Axion cold dark matter in view of BICEP2 results
L. Visinelli, P. Gondolo
TL;DR
The paper investigates whether axions can comprise all cold dark matter in light of the BICEP2 measurement of tensor modes. By distinguishing PQ symmetry-breaking scenarios relative to inflation, it shows that the BICEP2 result excludes PQ breaking before inflation (Scenario B), leaving post-inflation breaking (Scenario A) where the axion density is set by vacuum realignment and possible string-wall decays.

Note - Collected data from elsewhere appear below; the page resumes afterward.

FeCo10Ni in Pmm2, No. 25 by PET-OMat-S (machine-learned potential) → shear modulus (VRH average) 89.23 GPa, aggregate Young's modulus Y (VRH) 210.1 GPa, Hill-averaged Poisson ratio 0.177, longitudinal sound velocity vl (polycrystalline) 5.030 km/s, polycrystalline shear wave velocity 3.150 km/s, θD from the mean sound velocity 466.9 K
Rb3RhH6 in Fm-3m, No. 225 by PET-MAD-S 1.6 (machine-learned potential) → shear modulus (VRH average) 18.39 GPa, aggregate Young's modulus Y (VRH) 44.80 GPa, stiffness matrix element C11 64.99 GPa, stiffness matrix element C12 7.23 GPa, stiffness matrix element C44 13.48 GPa, Hill-averaged Poisson ratio 0.218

{"formula": "Hf₃AsSe₃", "sg": "P6₃/m, No. 176", "xc": "DFT-PBEsol", "volume [A^3/atom]": 24.0}
{"formula": "SnHgNi₃S₂", "sg": "R-3m, No. 166", "xc": "DFT-PBEsol", "electron-phonon resistivity at 300 K [μΩ-cm]": 44.1}
{"formula": "ScZr", "sg": "Pm-3m", "xc": "DFT-r2SCAN", "remark": "the magnetic order is undecided", "max. atomic moment [μB]": 0.37, "saturation magnetisation μ_0M_s [T]": 0.00, "abs(P(E_F)) [%]": 0.0, "energy gain of the FM state over the most stable alternative spin configuration [meV per magnetic atom]": -2.7}
{"formula": "ordered Ga₀.₈₇₅Al₀.₁₂₅", "sg": "Pm, No. 6", "xc": "r²SCAN+rVV10", "net magnetic moment μ [μB per atom]": 0.00}
{"formula": "Zr3O3N2", "sg": "Cmcm", "xc": "DFT-r2SCAN", "volume [A^3/atom]": 14.3}
{"formula": "FrCl₃", "sg": "R-3m, No. 166", "xc": "G0W0 with spin-orbit coupling", "calculated bandgap [eV]": 5.25}
{"formula": "Ti₂Ca₂P₂H", "sg": "I4/mmm, No. 139", "xc": "isotropic Eliashberg theory in PBEsol", "T_c (isotropic Migdal–Eliashberg) [K]": 0.0}
{"formula": "Tl₄PdI₂", "sg": "I4/mmm, No. 139", "xc": "r²SCAN with spin-orbit coupling", "signed inversion gap at the r2SCAN level (positive if normal, negative if inverted) [eV]": -3.32}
Task: estimate the DFT (PBEsol) result for delafossite copper indium oxide in R-3m (under biaxial strain of -3% in the (0001) plane).
Answer: volume 13 Å^3/atom
Experiment gives unstrained CuInO2 (R-3m) a volume of 13.60 Å³/atom (diffraction).

Q: What does DFT (PBE) give for AlGaO<sub>3</sub> in R-3 (under biaxial strain of -1.2% in the (10-10) plane)?
A: The volume is 9 Å^3/atom.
First-principles data

rev-vdW-DF2 run on Si(001)-2×1 with adsorbed H on all spectator sites, band of the Si-H stretch of SiH bonded to B and two Si (one mode per cell) at the reacting site after the step BH3(g) → BH2* + H* (at the two atoms of one dimer (bare Si and bare Ge)), 2.4 nm² per periodic cell (remark: the product may have lower forms) finished: band position (harmonic approximation) = 2033 cm⁻¹
r2SCAN+rVV10 run on alpha-cristobalite SiO2 (101) surface carrying 4.9 × 10¹⁴ single silanols/cm², band of the skeletal bend at Hf bonded to three N and two O (mixed with the skeletal bend at N bonded to two C and Hf; torsion of CH3 bonded to N; one mode per cell) at the reacting site after the step O-H* + Hf(NEtMe)4 → O-Hf(NEtMe)3* + HNEtMe, 1.6 nm² per periodic cell (remark: such values missed their lab check in r2SCAN+rVV10; the product may have lower forms; less sure, as it couples to atoms that were held) finished: band position (harmonic approximation) = 317 cm⁻¹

Simulation summary

formula	space group	functional	result
SrPd<sub>2</sub>As<sub>2</sub>	I4/mmm	r2SCAN	worst-axis ρ<sub>0λ</sub> 46.3 ×10⁻¹⁶ Ω m²
Ca4Hg3Cd	R-3m	r2SCAN	worst-axis ρ<sub>0λ</sub> 11.9 ×10⁻¹⁶ Ω m²
ScTiCu<sub>4</sub>	P4/mmm	r2SCAN	worst-axis ρ<sub>0λ</sub> 102 ×10⁻¹⁶ Ω m²
Ti<sub>5</sub>Ge<sub>3</sub>	P6<sub>3</sub>/mcm	r2SCAN	worst-axis ρ<sub>0λ</sub> 29.0 ×10⁻¹⁶ Ω m²
Hf<sub>5</sub>FeSb<sub>2</sub>	I4/mcm	r2SCAN	worst-axis ρ<sub>0λ</sub> 31.8 ×10⁻¹⁶ Ω m²; spin polarization P of the electric current -18 %
Sc<sub>3</sub>Mg<sub>2</sub>In	P-3m1	r2SCAN	worst-axis ρ<sub>0λ</sub> 21.7 ×10⁻¹⁶ Ω m²
Fe<sub>2</sub>Co	P4/mmm	r2SCAN	worst-axis ρ<sub>0λ</sub> 12.0 ×10⁻¹⁶ Ω m²; spin polarization P of the electric current 81 %
Sr<sub>2</sub>PdBi<sub>3</sub>	Pmm2	r²SCAN+rVV10	worst-axis ρ<sub>0λ</sub> 48.0 ×10⁻¹⁶ Ω m²
TiRu<sub>5</sub>Ga<sub>4</sub>	P4/mmm	r2SCAN	worst-axis ρ<sub>0λ</sub> 14.5 ×10⁻¹⁶ Ω m²; spin polarization P of the electric current 0.0 %
Hf2ZrPd4As4	Pm	r2SCAN	worst-axis ρ<sub>0λ</sub> 299 ×10⁻¹⁶ Ω m²
Ca<sub>4</sub>SnSb	P4/mmm	r2SCAN	worst-axis ρ<sub>0λ</sub> 36.2 ×10⁻¹⁶ Ω m²
SrIrIn<sub>3</sub>	Pnma	r2SCAN	worst-axis ρ<sub>0λ</sub> 35.1 ×10⁻¹⁶ Ω m²
Fe<sub>4</sub>AuAl<sub>5</sub>	P4/mmm	r2SCAN	worst-axis ρ<sub>0λ</sub> 42.1 ×10⁻¹⁶ Ω m²
Nd<sub>2</sub>RhSi<sub>3</sub>	P6/mmm	r2SCAN	worst-axis ρ<sub>0λ</sub> 25.5 ×10⁻¹⁶ Ω m²
Ba<sub>2</sub>MgReN<sub>4</sub>	P2<sub>1</sub>/m	r2SCAN	worst-axis ρ<sub>0λ</sub> 51.6 ×10⁻¹⁶ Ω m²
LaZn<sub>7</sub>	Immm	r2SCAN	worst-axis ρ<sub>0λ</sub> 17.0 ×10⁻¹⁶ Ω m²
La3Cu3Zn8	Immm	r2SCAN	worst-axis ρ<sub>0λ</sub> 27.3 ×10⁻¹⁶ Ω m²
Cu2Au13	P-1	r2SCAN	worst-axis ρ<sub>0λ</sub> 13.3 ×10⁻¹⁶ Ω m²
ScMg<sub>3</sub>In<sub>4</sub>	I4/mmm	r2SCAN	worst-axis ρ<sub>0λ</sub> 15.8 ×10⁻¹⁶ Ω m²
YScMg<sub>2</sub>Au<sub>4</sub>	R-3m	r2SCAN	worst-axis ρ<sub>0λ</sub> 12.9 ×10⁻¹⁶ Ω m²
Ag<sub>13</sub>Zn<sub>3</sub>	Amm2	r2SCAN	worst-axis ρ<sub>0λ</sub> 11.0 ×10⁻¹⁶ Ω m²
Sr<sub>2</sub>MgRh<sub>4</sub>Bi<sub>3</sub>	P-4m2	r2SCAN	worst-axis ρ<sub>0λ</sub> 28.6 ×10⁻¹⁶ Ω m²
La<sub>2</sub>RhPd	Amm2	r2SCAN	worst-axis ρ<sub>0λ</sub> 19.0 ×10⁻¹⁶ Ω m²
Cd<sub>2</sub>InBi<sub>5</sub>	Cm	r²SCAN+rVV10	worst-axis ρ<sub>0λ</sub> 25.4 ×10⁻¹⁶ Ω m²
Rb<sub>3</sub>KHg<sub>2</sub>F<sub>9</sub>	P-3m1	r2SCAN	worst-axis ρ<sub>0λ</sub> 332 ×10⁻¹⁶ Ω m²; spin polarization P of the electric current -100 %
Zr2CrIn	P4/mmm	r2SCAN	worst-axis ρ<sub>0λ</sub> 31.6 ×10⁻¹⁶ Ω m²; spin polarization P of the electric current -28 %
LaRh<sub>2</sub>Ir	R-3m	r2SCAN	worst-axis ρ<sub>0λ</sub> 16.8 ×10⁻¹⁶ Ω m²
Sc11Pt4Ga9	Cmmm	r2SCAN	worst-axis ρ<sub>0λ</sub> 45.6 ×10⁻¹⁶ Ω m²
Ti4NbS8	R-3m	r2SCAN	worst-axis ρ<sub>0λ</sub> 24.2 ×10⁻¹⁶ Ω m²; spin polarization P of the electric current -17 %
Ag<sub>6</sub>Zn<sub>4</sub>Al	Cmcm	r2SCAN	worst-axis ρ<sub>0λ</sub> 15.8 ×10⁻¹⁶ Ω m²
Ca<sub>2</sub>Al<sub>3</sub>Ge	Pmm2	r2SCAN	worst-axis ρ<sub>0λ</sub> 26.3 ×10⁻¹⁶ Ω m²
ordered Mg<sub>1.5</sub>Zn<sub>0.5</sub>Au	P4/mmm	r2SCAN	worst-axis ρ<sub>0λ</sub> 11.4 ×10⁻¹⁶ Ω m²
Crystal  Space group  System  Theory  Remark  Relative energy taking the Pm atomic ordering with 50% unlike-species pairs as zero [meV/atom]
ordered Ga<sub>0.375</sub>Al<sub>0.625</sub>N  P1, #1  P1 ordered phase, 58% dissimilar pairs  DFT-LDA  doubtful: it includes the strain energy of another functional's geometry  -3.808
Computed values

According to rev-vdW-DF2 on r²SCAN+rVV10 geometries, one HF molecule in reduced-density amorphous SiO2 (closest guest–host pair H···O at 1.67 Å, in one cell's bottleneck, bounded by a ring of 11 Si plus 11 O and centred 2.4 Å from the nearest atom of the glass without the guest) (remark: not checked against measurements; the glass is a bond-switching model; one of the path's saddles is unconfirmed, so the barrier may be too low) has a permeation barrier (highest point on the lowest-barrier path through the glass, relative to the free gas) of -0.09 eV and a diffusion barrier (highest point on the lowest-barrier path through the glass, relative to the lowest-energy site) of 0.33 eV.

Calculated properties

r²SCAN run on Pb2ZrTiO6 (space group Pm) finished: mean Bader basin volume (Pb) = 20.5 Å³, mean Bader basin volume (Zr) = 10.1 Å³, mean Bader basin volume (Ti) = 7.2 Å³, mean Bader basin volume (O) = 13.2 Å³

In ΛCDM, this yields a narrow axion mass window around $m_a \approx 71 \mu{\rm eV}$ modulated by the defect contribution parameter $\alpha^{\rm dec}$, with the corresponding decay constant $f_a \approx 8.7\times10^{10}\, {\rm GeV}\,(\alpha^{\rm dec}+1)^{-6/7}$. The work links early-Universe inflationary physics to present-day axion searches, guiding experiments toward the tens-of-microelectronvolt mass range and highlighting the role of topological defects in setting the relic density.
Abstract
The properties of axions that constitute 100% of cold dark matter (CDM) depend on the tensor-to-scalar ratio $r$ at the end of inflation. If $r=0.20^{+0.07}_{-0.05}$ as reported by the BICEP2 collaboration, then "half" of the CDM axion parameter space is ruled out. Namely, the Peccei-Quinn symmetry must be broken after the end of inflation, and axions do not generate non-adiabatic primordial fluctuations. The cosmic axion density is then independent of the tensor-to-scalar ratio $r$, and the axion mass is expected to be in a narrow range that however depends on the cosmological model before primordial nucleosynthesis. In the standard $Λ$CDM cosmology, the CDM axion mass range is $m_a = \left(71 \pm 2\right) μ{\rm eV} \, (α^{\rm dec}+1)^{6/7}$, where $α^{\rm dec}$ is the fractional contribution to the cosmic axion density from decays of axionic strings and walls.